Life, The User’s Guide

Life doesn’t come with a monitor, a keyboard and a 2.4Mhz cpu. It doesn’t come pre-loaded with an operating system and it doesn’t come with instructions. Dammit to hell! There are plenty of times when we need to know how to respond, what to do, where to go and why the hell doesn’t this fit? All of these questions, not to mention World Peace are left to our own resources. So, if we’re to be successful in this life for which there is no really good escape, we’ll need some basic attributes in order to cope.

System requirements: We don’t have cords. We don’t have tabs or slots. Luckily, we come pre-assembled. Of course, this is not to be confused with dressing ourselves, which for some, is like bungee jumping without the rubber band! If you’re one of these poor souls, you look like the airlines have lost your luggage and you’ve had to borrow Uncle Mortimer’s old clothes. He doesn’t need them anymore, he’s dead. Aunt Edith says you can keep them. You’re pleased. This is a bad thing!

If we’re to move past the basics we’re going to need some tools:

A sense of humor:

  • When the cat coughs a hairball onto your newly cleaned rug, taking the cat to the taxidermist is probably not going to get the stain out of the carpet!
  • When your boys pee on the floor of the bathroom and you discover this because you’re wearing socks; they can’t be traded for a new coffeepot.
  • When your wife informs you in an almost mocking tone of voice that “Homoerectus” is an oxymoron, your mother will be of no help. She said the same thing to your father!

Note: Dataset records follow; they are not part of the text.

Relaxed structures: Hf2TiSi2

Films of Hf2TiSi2 were cut with (100) or (101) faces. Each has the bulk's composition, and bare surfaces. Indices refer to the conventional cell of the ordered crystal (P4/mbm). The in-plane lattice was held at the bulk's, and all atoms relaxed.

The (100) surface of Hf2TiSi2 (P4/mbm), 10.1 Å film, relaxed in r2SCAN:
15
Lattice="6.7999 0 0 0 3.7001 0 0 0 22.1159" pbc="T T F"
Hf 5.604 0 6.602
Si 0.798 1.85 6.781
Ti 3.403 1.85 7.686
Si 5.942 1.85 8.524
Hf 1.188 0 8.814
Hf 4.563 0 9.851
Si 2.533 1.85 10.209
Ti 0 1.85 11.058
Si 4.267 1.85 11.907
Hf 2.237 0 12.265
Hf 5.611 0 13.302
Si 0.858 1.85 13.592
Ti 3.397 1.85 14.43
Si 6.002 1.85 15.335
Hf 1.196 0 15.514

The (100) surface of Hf2TiSi2 (P4/mbm), 10.1 Å film, relaxed in PBEsol:
15
Lattice="6.7622 0 0 0 3.6711 0 0 0 22.1159" pbc="T T F"
Hf 5.546 0 6.623
Si 0.795 1.836 6.784
Ti 3.383 1.836 7.717
Si 5.911 1.836 8.536
Hf 1.188 0 8.817
Hf 4.541 0 9.858
Si 2.516 1.836 10.211
Ti 0 1.836 11.058
Si 4.247 1.836 11.905
Hf 2.221 0 12.258
Hf 5.574 0 13.299
Si 0.851 1.836 13.58
Ti 3.38 1.836 14.399
Si 5.967 1.836 15.332
Hf 1.216 0 15.493

The (101) surface of Hf2TiSi2 (P4/mbm), 11.3 Å film, relaxed in r2SCAN:
35
Lattice="6.7999 0 0 0 7.7414 0 0 0 23.802" pbc="T T F"
Si 2.496 6.078 6.649
Hf 5.517 2.042 6.718
Ti 0.036 6.781 7.188
Si 4.244 7.56 7.296
Hf 1.175 4.05 7.692
Si 0.91 1.356 8.105
Hf 4.585 4.869 8.068
Ti 3.45 2.074 8.717
Si 5.98 2.837 9.142
Hf 2.213 7.014 9.238
Hf 5.605 0.169 9.678
Si 2.556 4.327 9.88
Ti 0.018 5.106 10.276
Si 4.269 5.833 10.665
Hf 1.206 2.258 10.853
Hf 4.585 3.167 11.37
Si 0.852 7.343 11.491
Ti 3.4 0.346 11.901
Si 5.948 1.091 12.311
Hf 2.215 5.267 12.432
Hf 5.594 6.176 12.949
Si 2.531 2.601 13.137
Ti 6.782 3.328 13.526
Si 4.244 4.107 13.922
Hf 1.195 0.524 14.124
Hf 4.587 1.419 14.564
Si 0.82 5.597 14.66
Ti 3.35 6.36 15.085
Hf 2.215 3.564 15.734
Si 5.89 7.078 15.697
Hf 5.624 4.384 16.11
Si 2.556 0.873 16.506
Ti 6.764 1.653 16.614
Hf 1.283 6.392 17.084
Si 4.304 2.356 17.153

The (101) surface of Hf2TiSi2 (P4/mbm), 11.3 Å film, relaxed in PBEsol:
35
Lattice="6.7622 0 0 0 7.6945 0 0 0 23.802" pbc="T T F"
Hf 5.486 2.033 6.75
Si 2.473 6.036 6.69
Ti 0.021 6.731 7.228
Si 4.213 7.518 7.353
Hf 1.158 4.014 7.714
Si 0.915 1.335 8.121
Hf 4.563 4.838 8.098
Ti 3.431 2.065 8.728
Si 5.946 2.818 9.166
Hf 2.201 6.971 9.262
Hf 5.575 0.164 9.693
Si 2.537 4.297 9.889
Ti 0.016 5.072 10.288
Si 4.25 5.798 10.676
Hf 1.205 2.239 10.856
Hf 4.557 3.149 11.374
Si 0.847 7.292 11.496
Ti 3.381 0.344 11.901
Si 5.915 1.091 12.306
Hf 2.205 5.234 12.428
Hf 5.557 6.144 12.946
Si 2.513 2.585 13.126
Ti 6.746 3.311 13.514
Si 4.225 4.085 13.913
Hf 1.187 0.524 14.109
Hf 4.561 1.412 14.54
Si 0.816 5.565 14.636
Ti 3.331 6.318 15.074
Hf 2.199 3.545 15.704
Si 5.847 7.048 15.681
Hf 5.604 4.368 16.088
Si 2.549 0.865 16.449
Ti 6.741 1.652 16.574
Si 4.289 2.347 17.112
Hf 1.276 6.35 17.052

Relaxed structures: CaAg2O4

In CaAg2O4, every O atom was replaced by S or Se. Each began in the structure of CaAg2O4, and the atoms and the lattice relaxed within its symmetry.

CaAg2O4 (I41/a), relaxed in r2SCAN (VASP):
{"group": "I4_1/a", "origin": 2, "cell": {"a": 5.946, "c": 10.067}, "sites": [["Ag", "8d", 0, 0, 0.5], ["Ca", "4a", 0, 0.25, 0.125], ["O", "16f", 0.1484, 0.0453, 0.3232]]}

CaAg2O4 (I41/a), relaxed in PBEsol (VASP):
{"group": "I4_1/a", "origin": 2, "cell": {"a": 5.916, "c": 10.003}, "sites": [["Ag", "8d", 0, 0, 0.5], ["Ca", "4a", 0, 0.25, 0.125], ["O", "16f", 0.1496, 0.0459, 0.3232]]}

CaAg2O4 (I41/a), relaxed in optPBE-vdW (VASP):
{"group": "I4_1/a", "origin": 2, "cell": {"a": 6.014, "c": 10.182}, "sites": [["Ag", "8d", 0, 0, 0.5], ["Ca", "4a", 0, 0.25, 0.125], ["O", "16f", 0.1507, 0.0475, 0.3231]]}

CaAg2S4 (I41/a), relaxed in PBEsol (VASP):
{"group": "I4_1/a", "origin": 2, "cell": {"a": 6.982, "c": 11.797}, "sites": [["Ag", "8d", 0, 0, 0.5], ["Ca", "4a", 0, 0.25, 0.125], ["S", "16f", 0.1494, 0.0482, 0.3214]]}

CaAg2S4 (I41/a), relaxed in optPBE-vdW (VASP):
{"group": "I4_1/a", "origin": 2, "cell": {"a": 7.118, "c": 12.058}, "sites": [["Ag", "8d", 0, 0, 0.5], ["Ca", "4a", 0, 0.25, 0.125], ["S", "16f", 0.1511, 0.0498, 0.3216]]}

CaAg2Se4 (I41/a), relaxed in PBEsol (VASP) (doubtful: two programs disagree under PBEsol):
{"group": "I4_1/a", "origin": 2, "cell": {"a": 7.495, "c": 11.964}, "sites": [["Ag", "8d", 0, 0, 0.5], ["Ca", "4a", 0, 0.25, 0.125], ["Se", "16f", 0.1631, 0.0505, 0.3187]]}

CaAg2Se4 (I41/a), relaxed in optPBE-vdW (VASP):
{"group": "I4_1/a", "origin": 2, "cell": {"a": 7.62, "c": 12.322}, "sites": [["Ag", "8d", 0, 0, 0.5], ["Ca", "4a", 0, 0.25, 0.125], ["Se", "16f", 0.1626, 0.0523, 0.3191]]}
Relaxed structures: InGaAl2O6

In InGaAl2O6, every In atom was replaced by Sc, Gd or Lu. Each began in the structure of InGaAl2O6, and the atoms and the lattice relaxed within its symmetry.

GdGaAl2O6 (Cm), held on the lattice of InGaAl2O6, spin-polarized, relaxed in PBEsol:
{"group": "Cm", "cell": {"a": 12.254, "b": 3.047, "c": 5.914, "beta": 103.12}, "sites": [["Al", "2a", 0.0966, 0, 0.8043], ["Al", "2a", 0.1651, 0.5, 0.3248], ["Ga", "2a", 0.333, 0, 0.6707], ["Gd", "2a", 0.4092, 0.5, 0.1843], ["O", "2a", 0.0101, 0.5, 0.7711], ["O", "2a", 0.0196, 0.5, 0.2786], ["O", "2a", 0.1652, 0, 0.5597], ["O", "2a", 0.1704, 0, 0.1115], ["O", "2a", 0.3134, 0.5, 0.85], ["O", "2a", 0.3174, 0.5, 0.445]]}

Relaxed structures: ScPt2Hg

In ScPt2Hg, every Hg atom was replaced by Cu or Au. Each began in the structure of ScPt2Hg, and the atoms and the lattice relaxed within its symmetry.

A deep and unabiding faith:

  • Murphy lives at your house. He doesn’t eat much, but he’s hell on dishes, lamps, and all irreplaceable things.
  • Your faith will be tested when you are out of work for any period of time and you list “taking frequent showers” as a hobby. That’s when you know that you’ve been out of work for a very long time.
  • Your faith will be tested by your children when you find you’ve been replaced by pierced body parts, baggy pants, the X-Box, Playstation, and the word “Dude.”
  • Your faith will be tested when you pray. You’ll do all of the talking! After all, if all you wanted were to hear yourself talk, you would have become Rush Limbaugh.

A good sense of timing:

  • Try not to show it when you suddenly want to know where is the worm that made the hole in the apple you just took a bite of?
  • Never puke on a policeman’s shoes. This is a dead give-away that you may not be completely alcohol free.
  • Never try to zip your zipper before you’re done peeing. This is often both painful and messy! Never, not ever answer the question, “Do I look fat in this?”

A strong sense of decorum:

  • You might not score a lot of style points if you start a food fight in the executive lunchroom? Decorum is completely obliterated by flatulation in any form at a funeral? (Only if the corpse does it. Maybe.)

An inquiring mind:

  • You want to know what happened before the “Big Bang?” Did someone light a match?
  • You’re really trying to understand why you can’t get the new Florida quarter and it’s really pissing you off.
  • You want to know the secret to long life. You’re so broke, you’re going to need a few extra years. You want to know why, as your wife goes through menopause, you find your family pets hiding in out of the way places, like at the neighbors next door. You probably should take a head count.

A pulse:

  • If you’re dead, you’re probably not reading this.
  • If you’re dead, you probably don’t care.
  • If you’re dead, your Wednesday bowling night has been indefinitely postponed!
  • If you’re dead, your children have all of your stuff. This is not different from when you were alive. You just can’t bitch now!
  • If you’re dead, your wife may already be sleeping with another man or worse, she’s still sleeping with you and doesn’t know the difference!

FAQ There is a list of Frequently Asked Questions. Some however, cannot be answered. “What happened to the first fifty years?” comes to mind. “How can I return my children, all I want is a store credit” is also a tough one!

Tests There is a test at the end, although no one knows the subject matter, whether it’s written or oral, whether the test is timed and what the pass/fail line is. It has been rumored that the test is graded on a really big friggin’ curve!

note: The manual is still being prepared, but in the interest of safety, I’ve decided to release as much of it as I can, as it becomes available!